§ **YOUR GOAL**:
List all the offbeat kicks that are named in parentheses in the text about the Black Crowes.

Saturday, August 3, 2024

The Black Crowes - Cursed Diamond


As bold and ramshackle, heartfelt and personal as rock & roll itself, Amorica finds the Black Crowes finding themselves. Still defiant in their untrendy insistence that the guitar bravado and rebel pose of classic rock furnishes an inspiration as authentic as that of blues and country, the Atlanta sextet now spin off from their heavy '60s and '70s influences so fluidly that they shake freer than ever before from the retrorock tag that has dogged the band. The Crowes haven't ceased their cocky pillaging of the universal jukebox - echoes of the Stones and Led Zep resound - but in jolting the mix with offbeat kicks (Latino rhythms, wah-wah guitar, strange vocal treatments), they sound remarkably fresh.

§ **DATA**:

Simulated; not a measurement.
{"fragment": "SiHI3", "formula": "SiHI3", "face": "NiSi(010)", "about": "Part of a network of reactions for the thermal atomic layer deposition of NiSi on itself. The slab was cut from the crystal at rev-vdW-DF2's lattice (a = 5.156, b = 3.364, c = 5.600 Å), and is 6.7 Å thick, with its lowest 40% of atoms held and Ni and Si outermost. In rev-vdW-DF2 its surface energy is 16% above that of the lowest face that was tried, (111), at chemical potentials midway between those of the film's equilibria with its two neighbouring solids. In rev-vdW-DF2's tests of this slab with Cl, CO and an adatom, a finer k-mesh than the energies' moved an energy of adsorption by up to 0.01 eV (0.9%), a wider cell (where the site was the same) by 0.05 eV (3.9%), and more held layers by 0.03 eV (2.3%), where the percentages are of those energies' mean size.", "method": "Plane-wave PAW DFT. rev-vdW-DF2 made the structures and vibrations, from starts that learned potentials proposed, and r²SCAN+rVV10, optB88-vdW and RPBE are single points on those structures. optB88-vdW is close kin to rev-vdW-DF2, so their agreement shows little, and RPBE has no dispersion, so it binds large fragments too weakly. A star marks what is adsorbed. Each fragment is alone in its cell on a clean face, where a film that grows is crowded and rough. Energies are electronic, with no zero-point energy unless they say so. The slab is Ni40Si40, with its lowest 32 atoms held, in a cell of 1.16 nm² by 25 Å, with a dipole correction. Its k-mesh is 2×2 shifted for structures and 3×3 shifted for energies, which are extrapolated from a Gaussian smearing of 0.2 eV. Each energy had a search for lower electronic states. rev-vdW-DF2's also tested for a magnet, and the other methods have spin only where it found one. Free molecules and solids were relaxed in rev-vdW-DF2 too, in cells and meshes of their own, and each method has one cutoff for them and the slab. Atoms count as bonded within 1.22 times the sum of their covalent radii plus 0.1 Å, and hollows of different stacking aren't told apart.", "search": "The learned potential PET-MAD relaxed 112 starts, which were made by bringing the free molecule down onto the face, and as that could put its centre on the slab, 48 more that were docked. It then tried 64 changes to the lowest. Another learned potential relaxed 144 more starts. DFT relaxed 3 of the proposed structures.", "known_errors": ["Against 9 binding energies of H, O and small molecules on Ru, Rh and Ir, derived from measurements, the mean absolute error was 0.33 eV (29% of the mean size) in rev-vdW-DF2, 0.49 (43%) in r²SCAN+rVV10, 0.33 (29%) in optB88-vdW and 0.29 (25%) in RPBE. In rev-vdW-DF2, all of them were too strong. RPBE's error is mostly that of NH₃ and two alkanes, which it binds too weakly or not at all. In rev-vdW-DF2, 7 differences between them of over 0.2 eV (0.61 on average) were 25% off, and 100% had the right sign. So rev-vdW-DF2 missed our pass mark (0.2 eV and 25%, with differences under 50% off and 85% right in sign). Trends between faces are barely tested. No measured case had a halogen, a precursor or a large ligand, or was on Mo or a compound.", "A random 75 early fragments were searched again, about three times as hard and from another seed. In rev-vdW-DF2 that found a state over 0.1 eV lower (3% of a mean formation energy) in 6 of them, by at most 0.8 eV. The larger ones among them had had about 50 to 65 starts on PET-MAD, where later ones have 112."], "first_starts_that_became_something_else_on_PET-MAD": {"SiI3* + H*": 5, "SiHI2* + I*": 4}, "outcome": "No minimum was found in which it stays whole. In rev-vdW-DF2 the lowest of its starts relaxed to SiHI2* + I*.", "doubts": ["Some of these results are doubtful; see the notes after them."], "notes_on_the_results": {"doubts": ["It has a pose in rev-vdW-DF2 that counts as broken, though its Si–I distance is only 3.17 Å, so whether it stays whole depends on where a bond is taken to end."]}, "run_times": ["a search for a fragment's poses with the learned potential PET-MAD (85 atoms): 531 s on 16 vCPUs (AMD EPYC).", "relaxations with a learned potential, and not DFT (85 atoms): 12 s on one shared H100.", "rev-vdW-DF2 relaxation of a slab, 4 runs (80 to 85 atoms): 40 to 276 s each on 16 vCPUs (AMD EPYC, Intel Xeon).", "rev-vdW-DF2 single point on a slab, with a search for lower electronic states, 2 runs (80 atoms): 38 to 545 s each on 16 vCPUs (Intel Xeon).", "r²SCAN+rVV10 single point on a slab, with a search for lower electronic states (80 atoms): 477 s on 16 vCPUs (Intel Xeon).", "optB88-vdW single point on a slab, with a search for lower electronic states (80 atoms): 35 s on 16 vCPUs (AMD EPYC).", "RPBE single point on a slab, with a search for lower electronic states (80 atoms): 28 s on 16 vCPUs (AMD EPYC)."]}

§ **RESULT**:
Latino rhythms, wah-wah guitar, strange vocal treatments